Within hours, she was labeled gae-ttong-nyue (dog-shit-girl) and her pictures and parodies were everywhere. Within days, her identity and her past were revealed. Request for information about her parents and relatives started popping up and people started to recognize her by the dog and the bag she was carrying as well as her watch, clearly visible in the original picture. All mentions of privacy invasion were shouted down with accusations of being related to the girl. The common excuse for their behavior was that the girl doesn't deserve privacy.
I remember reading something a while ago that attributed the increase in crime in the USA to a decrease in shame, arguing that laws and law enforcement alone are not enough to deter crime, and that the entire community needs to make sure that transgressors know when they are engaging in unacceptable behavior. [I can't find that article now, but other discussions of this topic can be found here and here.]
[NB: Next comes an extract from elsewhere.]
Compound & System & Functional & Remark & k$_B$ T² d ln k$_{des}$/dT for molecular desorption at 250 °C [eV] & Common logarithm of k$_{des}$ in s⁻¹ for the molecularly adsorbed species leaving intact at 150 °C & Common logarithm of k$_{des}$ in s⁻¹ for the molecularly adsorbed species leaving intact at 250 °C & Common logarithm of k$_{des}$ in s⁻¹ for the molecularly adsorbed species leaving intact at 350 °C \\
\hline
amorphous SiO2 with 4.1 OH per nm² & tetrakis(dimethylamido)hafnium adsorbed on a full inhibitor layer of 2,2,6,6-tetramethyl-3,5-heptanedione (enol) (bound by Hthd + OH* → C11H19O2* + H2O; 1.4 per nm²), less one molecule per cell,, 1.45 nm² cell & transition-state theory on optB88-vdW//r²SCAN+rVV10 & not checked against measurements; one patch of a glass that a learned potential made; the slab has a lower form; with estimated vibrations & 1.32 & 6.6 & 9.6 & 11.6 \\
{"compound": "Hf6ZrSnO16", "space_group": "Amm2", "method": "PBEsol", "remark": "doubtful: the reference from which the result counts may be unsound", "energy of mixing from Hf3ZrO8 and Hf3SnO8 in the I-42m structure [meV/atom]": 3.597}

CBS News ran a recent story about an online system for tracking sexual offenders in Bryan, Texas, which not only posts photos of transgressors, but shows their residences on a map, and a nationwide system, SCAN USA (for Safe Community Action Network), that will send registered users a notification if a released sexual offender moves into their neighborhood. The Korean story represents a lowering of the threshold, both with respect to the seriousness of the crime and the level of institutional support required. [Cyberbullying might represent a further lowering of thresholds, to what I consider to be socially unacceptable levels.]
On the one hand, I think it is beneficial whenever members of a community take a greater interest -- and stake -- in the people, places and events that affect their community. On the other hand, I've been wrestling with questions regarding my own judgment and shame, toward myself and others. I want to become less judgmental and more compassionate.
It is interesting that among the photos that were posted about the Korean incident was one of an elderly man cleaning up the mess. I don't know whether that man had -- or expressed -- judgments about the woman, but I think that he is modeling a crucial element for stronger communities: a willingness of members to fill in the gaps for those who are unwilling or unable to take responsibility for their own actions (or, in this case, the actions of their dogs) ... practicing random or purposeful acts of kindness.
I just read a passage last night in "Field Notes on the Compassionate Life" on an experiment in which children behaved more generously after watching an adult acting generously, even when there is a "single exposure" to such an act ... and even when several months elapse. I know that I often find kindness contagious; for example, I am more likely to allow another driver to merge onto a highway when someone else has earlier shown me kindness in allowing me to merge into a lane. I wonder how far this kind of cumulative effect might carry our society.
And, getting back to the original topic, I wonder whether posting photos of acts of kindness and compassion might trigger an outpouring of approbation and gratitude ... and further acts of kindess and compassion, in online and/or physical communities -- a virtuous cycle of cybercompassion.